A new kind of micropayment is apparently getting traction, through the site Swoopo, where users pay $0.75 each time they bid for an auction item. That’s right; you pay $0.75 for the entertainment pleasure of bidding, regardless if you win. VentureBeat reminded me of Swoopo in their recent article.
The basic idea is both brilliant and evil at the same time.
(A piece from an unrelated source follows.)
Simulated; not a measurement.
{"formula": "GdScO3", "space_group": "Pnma", "property": "each d shell's own U and V, and the gap and moments with them", "method": {"name": "linear response for U and V, starting from the crystal as relaxed in r²SCAN", "program": "dft", "settings": {"element": "Sc"}, "run_in": "PBEsol+U+V", "as_run": ["The DFT code calculated U and V by linear response in PBEsol, in the ground state's magnetic order and with no atom moved, and repeated that until they were self-consistent."], "by_quantity": ["band gap, spin moment of Gd: PBEsol with its own U and V"], "in_general": "U, the repulsion within a d shell, and V, that with the ligands' p shells, come from their occupations' response to shifted levels, self-consistently in PBEsol, on the ground state's structure and magnetic order. A U belongs to its functional and orbitals, here the 2+ ions'. Gaps missed measured ones by 0.7 eV on average. A 3d oxide's valence top can be falsely O p, as in LiCoO₂. The DFT code calculates the states, their responses and each U and V. Our own scripts take means, gaps and orbitals' shares from its outputs, and the middle of any V that it gives only as a range.", "caveats": ["The f shell of Gd gets no U, so a gap that ends in f states comes out too narrow.", "U and V are calculated, but the orbitals on which they act were chosen here partly for giving gaps nearer to some measured ones, perhaps including this crystal's."]}, "notes": ["The DFT code calculated U and V by linear response in PBEsol, in the ground state's magnetic order and with no atom moved, and repeated that until they were self-consistent."], "values": {"mean_U_by_linear_response_in_eV": 4.58, "mean_V_to_the_ligands_by_linear_response_in_eV": 0.85, "band_gap_by_PBEsol+U+V_in_eV": 3.41, "largest_moment_of_an_atom_by_PBEsol+U+V_in_μB": 6.78, "d_share_of_the_valence-band_top_by_PBEsol+U+V_in_%": 1}, "structure": {"cell": {"a": 5.75, "b": 7.944, "c": 5.479}, "sites": [["Gd", "4c", 0.0609, 0.25, 0.4819], ["Sc", "4a", 0, 0, 0], ["O", "4c", 0.4498, 0.25, 0.6221], ["O", "8d", 0.1953, 0.5638, 0.6929]], "relaxed_in": "r²SCAN", "starting_structure": "a measured one from the Crystallography Open Database"}, "notes_on_the_results": {"notes": ["U: Sc 4.58 eV. V: Sc–O 0.85 eV at 2.09 Å and 0.83 eV at 2.12 Å, with 0.88 eV at lengths between.", "The f shell of Gd gets no U, so a gap that ends in f states comes out too narrow. With U and V, Gd has 6.78 μB.", "Raising the d levels of one Sc atom drives electrons out of its shell at 0.182 per eV with the potential held, and at 0.104 once the other electrons have responded. U is roughly the difference of those two rates' reciprocals.", "Occupations of the natural d orbitals, out of 1: Sc, 1.15 electrons, 0.18 × 2, 0.07 × 3 of each spin.", "Band gap: U and V give 3.41 eV, the same U alone gives 3.43 eV, and plain PBEsol gives 3.36 eV.", "Within 0.3 eV of the k-mesh's band edges, the valence band is 89% O p, and the conduction band almost wholly of other orbitals than Sc d and O p. Here d is counted on the 2+ ions' orbitals, and the other orbitals are all the rest, such as s bands and the other cations' empty shells."]}, "run_times": {"this_calculation": ["PBEsol+U+V self-consistent Hubbard parameters by DFPT with ground states and bands (20 atoms, 8 k-points, 4-point q-mesh, spin-polarised): 4.5 min on 16 vCPUs (AMD EPYC)."]}}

On Swoopo the microbid price increases in increments of $0.15 meaning an item can be bid up from $1 to $1.15 to $1.30 to $1.45, etc; each bid increase incurs a micropayment of $0.75. When an item is bid up the minimum microbid amount, for each $1 in bids the company running the auction has made over six times $0.75, or more than $4.50. If an item increases $10 in price this way the company makes $50. So if that Nintendo DS you want increases in price from $1 to $31 in increments of $0.15, the company has taken in $150.
Think about that for a second. It would hurt to have bid 10 times in that auction, pay the $7.50 in bidding fees, and still lose.
Think about that again – would you stop bidding and lose your investment, or would you keep bidding to try to win that one item? Pretty evil.
That’s also where the brilliance is. As soon as someone bids they’ve lost money unless they win the auction. And by win, I mean they’ve probably paid another $15 to $30 to win the right to buy the item for the final price. Since there’s only one winner, it could easily feed into spending more in another attempt to win an auction. To make it more attractive, think about how it looks to drive by visitors – Wiis won for $50, DS won for $30, PS3s won for $100. There’s potential for huge profit margin on bigger ticket items. Almost sounds like printing money.
Is this a smart way to spend your money bargain hunting? Is it really entertainment, as the spokespeople claim in the Venturebeat article? I’ll avoid Swoopo, but I’m compelled to watch how they are able to tap into the basic human need to win, not lose money, and get a good bargain.